Tyson’s Well and some early Quartzite pioneers are interred at the “Hi Jolly Cemetary” named for Hadji Ali (Philip Tedro) the camel master for the US Army’s experimental camel corps that crossed through the region in the 1850s.
Source for the county name and one of the most distinct communities in the colorful history of Arizona’s territorial past, La Paz was actually in New Mexico territory when it was established in 1862. The following year President Lincoln created Arizona territory, of which La Paz was one of the main towns. While the town was famous for the quantity of minerals produced, and as the farthest west confrontation in the US Civil War, all that remain of the town are some crumbling stone foundations and a historical marker signifying the deep history of the once powerful little town in the remote southwest.
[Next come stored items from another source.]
Computed values

1. Be diffusion via the O–Si⁴⁺–O path at the SiO₂/Si(001) interface (model A, around site 15, ∠Si–O–Si = 140° and 139°): HSE06 (VASP, on relaxed structures) defect formation energy E_form, taking the atom in crystalline silicon as the reference -0.97 eV, migration energy barrier 2.11 eV
2. oxygen on a monolayer of Pt on Ru(0001), after 1000 L of O2 at 450 K: kinetic Monte Carlo on PET-MAD (a learned potential) oxygen surface coverage 0.37 ML
3. Cu Σ7(111) twist GB with a vacancy at the loose site: r²SCAN (our DFT code, relaxing) per-defect segregation energy -0.504 eV, grain boundary energy (GBE) 0.689 J m⁻², excess volume per unit grain boundary area 0.283 Å, specific resistance γR 0.1651 fΩ m²
4. tin impurity occupying silicon site 3 in plane 5, surrounded by 4 Si, at an amorphous Co₀.₅₀Si₀.₅₀ contact on silicon (sample 2): PET-MAD (a learned potential, unrelaxed) segregation energy E_seg from the bulk -0.0834 eV
5. the insertion of Ga(CH3) into H3Si-AsH2: OrbMol (a learned potential, on PBE0 structures) well depth of the reactant complex 9.12 kJ mol⁻¹, energy change of the reaction -100.61 kJ mol⁻¹
6. a-Ti₀.₅₀(Si,Ge)0.50/Si₀.₅Ge₀.₅ contact sample 4 with interstitial Sb in the film (site 3, neighbors: 2 Ti, 3 Ge, 4 Si): PET-MAD (a learned potential, unrelaxed) segregation energy E_seg from the bulk 8.13 eV
7. indium dopant replacing silicon at site 1 of atomic plane 1 (coordinated by 4 Si) at the interface between silicon and amorphous Ti₀.₅₀Si₀.₅₀, wide sample 4: HSE06 (VASP, unrelaxed) segregation energy E_seg from the bulk -1.68 eV, electron Schottky barrier shift ΔφBn 0.0496 eV
8. a Σ3(112) grain boundary in Mo with O in hole 1: DFT (r2SCAN) per-defect segregation energy -1.80 eV, grain boundary energy (GBE) -1.72 J m⁻², excess volume per unit grain boundary area 0.585 Å, specific resistance γR 1.208 fΩ m²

Since the county voted to split off from Yuma County in 1983 the La Paz County Sheriff has been on the job, overseeing county roads and laws from Parker to Quartzite and in all the unincorporated areas of the county. Current Sheriff William “Bill” Risen oversees the department and all its divisions from boating safety to traffic patrol and much more on the water, roadways, and byways of La Paz County. In the 35 years since its founding, La Paz County has had six sheriffs, including the first five:
• Rayburn Evans
• Marvin Hare
• Hal Collett
• Don Lowery
• John Drum
The La Paz County Sheriff’s Department serves local residents, visitors, and travelers with safety and first responder services to maintain quality of life, independence, and peace in the area.
Parker Police Department
Parker Police Department serves the 6000 plus residents and many more annual visitors to the town everyday throughout the year. Services and departments include patrol, school resource officers, boating safety, animal control, civil, criminal investigation, and more.
Quartzite Jail sits about 100 yards off of the street, behind the large metal building that is the current jail. A 12-foot by 12-foot concrete building, with the door from the former territorial prison in Yuma, the jail held inmates and drunks overnight to transfer to Yuma for trial.
Distance and General Direction from Parker to Phoenix
Parker, the county seat of La Paz County Arizona, sits on the east bank of Colorado River, about 154 miles northwest of Phoenix. By car, I-10 southbound by way of Arizona 72 and Arizona Route 95 is the quickest route from the county seat of La Paz County to Phoenix, the state capital.